Greece is ready to play the Russian card, bringing a new geostrategic dimension to the euro crisis.

Greek Prime Minister Alexis Tsipras moved up his planned visit to talk to Russian President Vladimir Putin in Moscow to early next month instead of in May.

Faced with intransigence by the European Union and its other creditors in rolling back austerity and alleviating its debt burden, the Greek government is quietly dangling the prospect of turning to Russia for aid.

The Greek economy may represent an insignificant portion of the EU’s overall gross domestic product, but its location at the crossroads of Europe, Asia and the Middle East continues to be of considerable geostrategic importance.
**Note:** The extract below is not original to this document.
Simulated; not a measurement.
{"reaction": "[Zr(NEtMe)4]2 → 2 Zr(NEtMe)4", "what": "Splitting the dimer of tetrakis(ethylmethylamido)zirconium (TEMAZ), in the gas", "ligands": {"NEtMe": "ethylmethylamido"}, "about": "Each species is calculated as one uncharged molecule in vacuum, in its lowest form found, whatever its form in a real solid, liquid or vapour. Molecules are chosen to fill series, and some have never been made.", "series": ["Splitting the dimer of M(NEtMe)4, in the gas", "Splitting the dimer of ZrZ4, in the gas"], "method": {"program": "The DFT code, in Gaussian basis sets, with all electrons and scalar relativity (X2C).", "structures": "Shapes, conformers and spins were searched with the learned potential OrbMol-v2. The lowest few of each spin were then relaxed in PBE0-D3(BJ), which also gave the harmonic vibrations. That used x2c-TZVPPall on C and H, and the energies' basis on other atoms.", "energies": "Single points on those structures, each with a search for lower electronic states, in x2c-TZVPPall (quadruple zeta from K on) with added diffuse functions, and with no counterpoise correction. Open shells are unrestricted, and so is a singlet where that lowers it. Each species has the spin that is lowest in ωB97M-V, which is the main method. ωB97M(2) is a double hybrid.", "thermal_terms": "An ideal gas at 1 bar, of rigid rotors with PBE0-D3(BJ)'s unscaled harmonic vibrations. The entropy of modes under about 100 cm⁻¹ is damped by Grimme's formula. Only one conformer counts, so entropies and free energies of floppy molecules are rough. All the methods share these terms, and the spin–orbit shift.", "charges_and_bond_orders": "Intrinsic charges and spin populations come from the DFT code's own form of intrinsic atomic orbitals, and bond orders are Wiberg–Mayer indices in similar orbitals.", "spin_orbit_coupling": "Its shift is that of self-consistent two-component PBE0, in a triple-zeta basis with spin–orbit core potentials on heavy atoms. A light degenerate radical has its first-order lowering instead, and a free F, Cl or Br atom has its hydride's shift plus that lowering (an atom's from the DFT code's built-in PBE atom)."}, "check_against_measurements": "This reaction counts as unchecked, as the check had too few cases like it. On 20 measured enthalpies of splitting dimers (halides of Li, Na, K, Al, Ga, In, Sn and Fe, and Al2Me6), ωB97M-V is off by a mean of 5 kJ/mol (3.1%), and passes the marks that were set beforehand.", "check_of_the_search": "Of 139 random reactions that were searched again, with 2.5 times the effort and other random starts, 0 of 263 species and 2 of 32 saddles came out over 4 kJ/mol lower. The largest fall in a barrier was 41 kJ/mol (13%). The reaction enthalpies moved by a mean of 0.1 kJ/mol (0.04%). That leaves out 1 whose repeat hadn't ended.", "products_less_reactants": {"enthalpy_at_298_K_kJ_per_mol": {"ωB97M-V": 73.1, "PBE0-D3(BJ)": 58.1, "r²SCAN-D4": 47.8, "ωB97M(2)": 70.3}, "agreement": "The 4 values agree on its sign. They span 25 kJ/mol, or 35% of ωB97M-V's.", "its_parts_kJ_per_mol": {"ωB97M-V electronic energy": 83.5, "spin–orbit shift": 0.0, "PBE0-D3(BJ) zero-point energy": -15.7, "heating to 298 K": 5.4}, "PBE0-D3(BJ)_entropy_at_298_K_J_per_mol_K": 290, "ωB97M-V_Gibbs_energy_at_1_bar_kJ_per_mol": {"298 K": -13, "500 K": -68, "700 K": -121}, "D3(BJ)_dispersion's_part_of_PBE0's_value_kJ_per_mol": 89.6}, "ceilings_on_the_rate": {"method": "A rough ceiling, as no path was searched: the equilibrium constant, times the rate at which the two products would rejoin if every collision of hard spheres 5 Å across did so, and at most kT/h. A barrier to rejoining, a change of spin or the need to line up makes the real rate lower, perhaps by powers of ten. It's the forward rate alone, in the high-pressure limit, so a small molecule at a reactor's pressure can be far slower, and a surface far faster. The rates aren't checked against measurements, and an error of 10 kJ/mol changes one 8-fold at 300 °C. The methods share their entropies, whose error can be tenfold too, and isn't in the spread.", "200 °C": "In every method it's at the cap that kT/h sets, 10^13.0 per s, so the energies don't limit it.", "300 °C": "In every method it's at the cap that kT/h sets, 10^13.1 per s, so the energies don't limit it.", "400 °C": "In every method it's at the cap that kT/h sets, 10^13.1 per s, so the energies don't limit it."}, "species": [{"species": "[Zr(NEtMe)4]2", "name": "tetrakis(ethylmethylamido)zirconium dimer", "formula": "C24H64N8Zr2", "spin": "singlet", "starts_relaxed": {"by the learned potential": 124, "by DFT, until clearly higher": 3}, "in_PBE0-D3(BJ)": {"bonds_to_the_centre": [{"ligand": "NEtMe", "count": 2, "binds": "bridging", "distances_Å": {"Zr–N": [2.226, 2.476]}, "sum_of_those_bonds'_orders": 0.9, "ligand's_intrinsic_charge_e": -0.37}, {"ligand": "NEtMe", "count": 2, "distances_Å": {"Zr–N": 2.048}, "bond_order": 0.99, "relaxed_force_constant_N_per_m": 267, "ligand's_intrinsic_charge_e": -0.31}, {"ligand": "NEtMe", "count": 2, "distances_Å": {"Zr–N": 2.1}, "bond_order": 0.84, "relaxed_force_constant_N_per_m": 226, "ligand's_intrinsic_charge_e": -0.39}, {"ligand": "NEtMe", "count": 2, "distances_Å": {"Zr–N": 2.06}, "bond_order": 0.97, "relaxed_force_constant_N_per_m": 255, "ligand's_intrinsic_charge_e": -0.32}], "angles_degrees": {"N–Zr–N": [76, 92, 93, 95, 115, 121, 122, 168]}, "distance_between_the_centres_Å": 3.719, "bond_order_between_the_centres": 0.0, "centre's_charge_e": {"intrinsic": 1.38, "Bader": 2.42}, "dipole_moment_D": 0.0, "highest_filled_level_eV": -5.24, "orbital_gap_eV": 4.95, "zero_point_energy_kJ_per_mol": 2319.6, "entropy_at_298_K_J_per_mol_K": 1144, "strongest_harmonic_infrared_bands_[cm⁻¹,km/mol]": [[576, 307], [1017, 358], [2944, 446], [2963, 642], [3048, 309]], "atoms_Å": "Zr 0.000 0.000 0.000; C -2.687 2.775 -0.114; C -2.182 2.241 -1.443; N -1.833 0.819 -1.450; C -3.042 0.040 -1.179; H -1.951 2.611 0.672; H -3.624 2.298 0.178; H -2.877 3.848 -0.191; H -1.303 2.819 -1.737; H -2.947 2.424 -2.210; H -3.293 0.004 -0.117; H -2.915 -1.008 -1.483; H -3.902 0.434 -1.734; C -3.135 -0.117 2.775; C -1.677 -0.526 2.612; N -1.313 -0.923 1.273; C -1.816 -2.217 0.904; H -3.345 0.141 3.815; H -3.363 0.752 2.156; H -3.813 -0.924 2.492; H -1.045 0.313 2.916; H -1.454 -1.345 3.315; H -2.910 -2.253 0.808; H -1.412 -2.531 -0.066; H -1.523 -2.991 1.630; C 1.784 -2.190 2.964; C 1.718 -2.193 1.441; N 1.711 -0.877 0.845; C 3.020 -0.276 0.874; H 0.922 -1.661 3.375; H 1.781 -3.210 3.357; H 2.687 -1.698 3.327; H 0.818 -2.737 1.139; H 2.565 -2.783 1.049; H 3.766 -0.882 0.333; H 3.001 0.712 0.410; H 3.407 -0.142 1.894; C -0.003 3.067 2.697; C 0.901 2.101 1.944; N 0.566 1.904 0.546; C 0.911 3.045 -0.257; H 0.347 3.193 3.724; H -1.030 2.698 2.733; H -0.019 4.053 2.230; H 1.942 2.455 2.021; H 0.890 1.128 2.446; H 1.950 3.362 -0.079; H 0.270 3.917 -0.066; H 0.823 2.821 -1.322; Zr -1.374 -0.032 -3.455; C 1.314 -2.806 -3.343; C 0.809 -2.273 -2.013; N 0.458 -0.851 -2.005; C 1.667 -0.071 -2.276; H 0.577 -2.642 -4.128; H 2.250 -2.328 -3.635; H 1.505 -3.878 -3.266; H -0.069 -2.853 -1.719; H 1.574 -2.455 -1.247; H 1.917 -0.035 -3.338; H 1.538 0.977 -1.973; H 2.527 -0.463 -1.722; C 1.760 0.085 -6.234; C 0.302 0.493 -6.068; N -0.060 0.890 -4.728; C 0.443 2.185 -4.361; H 1.969 -0.175 -7.274; H 1.989 -0.784 -5.614; H 2.438 0.892 -5.953; H -0.330 -0.346 -6.370; H 0.077 1.311 -6.771; H 1.537 2.222 -4.266; H 0.039 2.499 -3.391; H 0.148 2.958 -5.087; C -3.161 2.155 -6.418; C -3.094 2.158 -4.896; N -3.087 0.842 -4.299; C -4.396 0.242 -4.328; H -2.300 1.625 -6.831; H -3.159 3.175 -6.811; H -4.066 1.663 -6.781; H -2.193 2.701 -4.595; H -3.940 2.749 -4.504; H -5.143 0.848 -3.788; H -4.377 -0.746 -3.864; H -4.782 0.107 -5.349; C -1.372 -3.101 -6.149; C -2.277 -2.136 -5.398; N -1.942 -1.936 -4.001; C -2.285 -3.076 -3.196; H -1.723 -3.230 -7.176; H -0.345 -2.732 -6.187; H -1.355 -4.087 -5.681; H -3.317 -2.491 -5.474; H -2.267 -1.163 -5.902; H -3.324 -3.395 -3.373; H -1.643 -3.947 -3.387; H -2.196 -2.851 -2.131"}}, {"species": "Zr(NEtMe)4", "name": "tetrakis(ethylmethylamido)zirconium (TEMAZ)", "formula": "C12H32N4Zr", "spin": "singlet", "starts_relaxed": {"by the learned potential": 52, "by DFT, until clearly higher": 2}, "in_PBE0-D3(BJ)": {"bonds_to_the_centre": [{"ligand": "NEtMe", "count": 3, "distances_Å": {"Zr–N": 2.064}, "bond_order": 0.93, "relaxed_force_constant_N_per_m": 265, "ligand's_intrinsic_charge_e": -0.35}, {"ligand": "NEtMe", "count": 1, "distances_Å": {"Zr–N": 2.049}, "bond_order": 0.95, "relaxed_force_constant_N_per_m": 270, "ligand's_intrinsic_charge_e": -0.33}], "angles_degrees": {"N–Zr–N": [107, 109, 110, 115]}, "centre's_charge_e": {"intrinsic": 1.38, "Bader": 2.4}, "dipole_moment_D": 0.12, "highest_filled_level_eV": -5.66, "orbital_gap_eV": 5.41, "zero_point_energy_kJ_per_mol": 1151.9, "entropy_at_298_K_J_per_mol_K": 717, "strongest_harmonic_infrared_bands_[cm⁻¹,km/mol]": [[1256, 176], [2938, 201], [2950, 157], [2959, 583], [2996, 122]], "atoms_Å": "Zr 0.000 0.000 0.000; C -2.380 0.762 2.102; C -1.991 -0.688 2.322; N -0.981 -1.154 1.402; C -0.647 -2.534 1.654; H -3.169 1.055 2.795; H -1.531 1.432 2.255; H -2.756 0.924 1.087; H -2.890 -1.319 2.234; H -1.645 -0.812 3.362; H -1.522 -3.192 1.543; H 0.122 -2.886 0.964; H -0.261 -2.682 2.674; C 3.930 -1.613 0.021; C 3.021 -0.665 -0.751; N 1.624 -1.028 -0.728; C 1.327 -2.239 -1.454; H 3.915 -2.618 -0.402; H 4.963 -1.260 -0.003; H 3.615 -1.684 1.064; H 3.121 0.344 -0.340; H 3.375 -0.606 -1.794; H 1.737 -3.141 -0.980; H 0.244 -2.388 -1.530; H 1.716 -2.204 -2.484; C 1.752 0.782 2.604; C 1.340 2.068 1.915; N 0.622 1.849 0.683; C 0.241 3.101 0.078; H 0.883 0.173 2.867; H 2.406 0.181 1.966; H 2.299 0.996 3.523; H 0.727 2.667 2.611; H 2.238 2.677 1.719; H -0.399 3.699 0.745; H -0.317 2.939 -0.846; H 1.117 3.720 -0.165; C -0.566 0.055 -3.960; C -0.683 0.924 -2.715; N -1.288 0.281 -1.569; C -2.672 -0.064 -1.748; H -0.067 0.602 -4.763; H 0.013 -0.844 -3.744; H -1.546 -0.251 -4.329; H -1.237 1.844 -2.967; H 0.328 1.259 -2.438; H -3.076 -0.484 -0.825; H -3.278 0.817 -2.010; H -2.832 -0.811 -2.536"}}], "notes_on_the_results": {"remarks": ["The dimer is bridged by 2 NEtMe."]}, "run_times": ["search over shapes, conformers and spins, with the learned potential OrbMol-v2, 2 runs (49 to 98 atoms): 840 to 7,900 s each on 4 vCPUs (AMD EPYC).", "PBE0-D3(BJ) relaxations and vibrations, in the DFT code (98 atoms): 354 s on one H200.", "single points in four functionals, with PBE0's charges and bond orders, in the DFT code (98 atoms): 105 s on one H200.", "PBE0-D3(BJ) relaxations and vibrations, in the DFT code (49 atoms): 423 s on 32 vCPUs (AMD EPYC).", "single points in four functionals, with PBE0's charges and bond orders, in the DFT code (49 atoms): 166 s on 32 vCPUs (AMD EPYC).", "PBE0 single points without and with spin–orbit coupling, in the DFT code (98 atoms): 113 s on 32 vCPUs (AMD EPYC).", "PBE0 single points without and with spin–orbit coupling, in the DFT code (49 atoms): 25 s on 16 vCPUs (AMD EPYC)."]}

This is why the U.S. worked so hard in the postwar period to keep Greece from drifting into the Soviet camp and has supported Greece as a linchpin of NATO.
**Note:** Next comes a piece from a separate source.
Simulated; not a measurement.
{"title": "Selective deposition: Zr(NMe₂)₄ [tetrakis(dimethylamido)zirconium] on a layer of the inhibitor AcOH [acetic acid] on bare Cu(111)", "layer": {"each_molecule_binds_by": "AcOH → C₂H₃O₂* + ½ H₂", "molecules_in_the_full_cell": 10, "molecules_per_nm2": 6.7, "note": "The layer is taken as given here, whether or not it would form and last at a process's temperature."}, "notation": "A star marks what is bound to the surface, and an inhibitor's group is written as its formula in square brackets.", "series": [{"series": "Selective deposition: Zr(NMe₂)₄ [tetrakis(dimethylamido)zirconium] on a layer of AcOH [acetic acid] on each surface", "what_changes": "the surface"}, {"series": "Selective deposition: each precursor on a layer of AcOH [acetic acid] on bare Cu(111)", "what_changes": "the precursor"}, {"series": "Selective deposition: Zr(NMe₂)₄ [tetrakis(dimethylamido)zirconium] on a layer of each inhibitor on bare Cu(111)", "what_changes": "the inhibitor"}], "method": {"slab": "The slab was cut from the bulk crystal, with 4 atomic layers. The lowest 2 are held at the bulk's places. Its pattern was then repeated in a wider cell. Learned potentials proposed the layer's packing. For this record DFT relaxed all but the 54 held atoms of the slab's 178 (Cu₁₀₈C₂₀H₃₀O₂₀), in a periodic cell of 13.08 by 13.08 Å at 120° (1.48 nm²) that is 30 Å high. Those atoms and that height are the full layer's.", "dft": "Plane-wave PAW DFT, with a cutoff of 540 eV (around which the plane waves fade out), a 2×2 mesh of k-points shifted from Γ by 0.5 and 0.5 of a step, Gaussian smearing of 0.2 eV and a dipole correction. Each gas is one molecule in a box, at the same cutoff. Structures were converged on r²SCAN+rVV10's own forces, to 0.05 eV/Å, or at worst 0.1, unless a doubt says otherwise, by our optimiser, in which a learned potential only chooses the next point. Each energy is then a single point with a search for lower electronic states, magnetic ones included. The values in optB88-vdW and rev-vdW-DF2 are such single points on r²SCAN+rVV10's structures, and not those methods' own minima or saddles.", "search": "The structures were proposed by the potential PET-MAD (PET-MAD-S 1.6, learned from r²SCAN without spin), with D3(BJ) added. For binding, the whole precursor was dropped on the layer from up to 26 starts, and the lowest were briefly annealed with the layer. A reaction's own start counts as bound too, unless the potential's way in to it has a hump that would hinder it. A lower start behind such a hump is noted, or listed as a reaction if it binds by over 1.8 eV. Each search's energies count from the lowest, in DFT, of a few forms of the layer alone, among them any lower one that it had itself made. These reactions were searched, unless a note says otherwise: the sort that is fastest on the clean face and up to two others, at the roomiest places that the layer leaves, and the likeliest of a few sorts of attack on the inhibitor. For each, the precursor was lowered into the layer from up to 26 starts, held with its bonds half made, and annealed. The lowest structures were climbed to saddles, or scanned along those bonds. Where the top was low, the precursor was also drawn back out by stages, to look for a higher point on its way in. DFT then converged the best path's top and its products, but didn't follow the path between them. A saddle has a negative curvature in DFT along the reacting bonds, and may have soft unstable motions besides. Where none was reached, the top is a structure that springs held, without the springs' energy, which can lie above or below the true saddle. Where the way in has a top too, the values are for the one whose free energy at 500 K is estimated to be higher, and each rate takes whichever is higher by its own method and temperature. A second learned potential also annealed some of the best structures, and its structure is used where DFT found that clearly lower. A lower pose or path, or another reaction altogether, may exist.", "states": "All of these are r²SCAN+rVV10's, unless a key names another method. An atom's number is its place in the cell, and a bonded neighbour is any atom within about 1.3 times the sum of the covalent radii, which at a saddle can be a mere contact. Energies count from the surface before the step, with any arriving gas far away. The dipole is the whole cell's, and is positive where its positive end is on top. The room above a site is the mean distance to the inhibitors' nearest heavy atom from points 1.5, 3 and 4.5 Å above it, each counted up to 6 Å. Positions are those of the precursor and the atoms that hold it, with the vacuum along +z.", "rates": "Rates are by transition-state theory, from each named method's energies on r²SCAN+rVV10's structures, with a value for each temperature. The spread is the range of the methods' logarithms. rev-vdW-DF2 and optB88-vdW are close kin, so their agreement shows little. Gases are ideal, with their translation, rigid rotation, symmetry number and spin. Vibrations from the clean face are r²SCAN+rVV10's harmonic ones for the same state without the inhibitor, so they leave out any entropy that crowding takes. Estimated vibrations come from a rule of ours, which turns a gas's rigid motions into soft vibrations and is fitted to calculated ones, so their prefactors are only typical ones. On 919 calculated states, most of them outside that fit, it misses the free energy's thermal part by 12% on average (about 13-fold in a rate at 280 °C), and by far more with bulky ligands, so it's shifted to match a like calculated state where there is one. Every site is taken to cover 0.2 nm², to match the calculated one, to ignore its neighbours and to trap each molecule that strikes it while it's empty. Desorption follows from that by detailed balance. “At once” marks a constant over kT/h, about 10¹³ s⁻¹, where this theory fails and no spread is given. A reaction's rate is how fast an unreacted site is converted for good, if that were its only reaction. A product can fall back until its by-product leaves, or until a further step uses it up, which is assumed to take a second. Only the time that a site spends unreacted is counted, so a rate can exceed that step's. An H atom that splits off an arriving molecule on a metal is assumed not to return. The rate includes the wait for a molecule, so it can't exceed the collisions, and methods that all reach that limit may still differ on the barrier. Tunnelling, other conformers and a weakly bound molecule's free gliding are left out, so the spread isn't the whole error. These are single steps on an ideal face, and not rates of growth."}, "known_errors": ["This method's transition states missed our check against measurements: r²SCAN+rVV10 put 18 of 19, mostly of small molecules on silicon and metals, lower against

Many already blame EU ham-handedness for sparking the crisis in Ukraine by insisting that Kiev make an either-or choice between Brussels and Moscow.

Now, with its blinkered focus on its arbitrary euro parameters, the EU appears willing to not only eject Greece from the euro with unpredictable consequences — but also to undo 70 years of effort to keep the country firmly in the Western camp.

Tsipras continues to defy the bullying by Brussels authorities, as Greek officials stonewalled a teleconference this week to discuss “technical” details of the country’s compliance with EU terms of a bailout pending a chance to reach a political solution.

Greek leaders are trying to take the crisis out of the narrow realm of contractual law regarding debt and deal with it in the context of European solidarity and the very real humanitarian crisis that exists in Greece.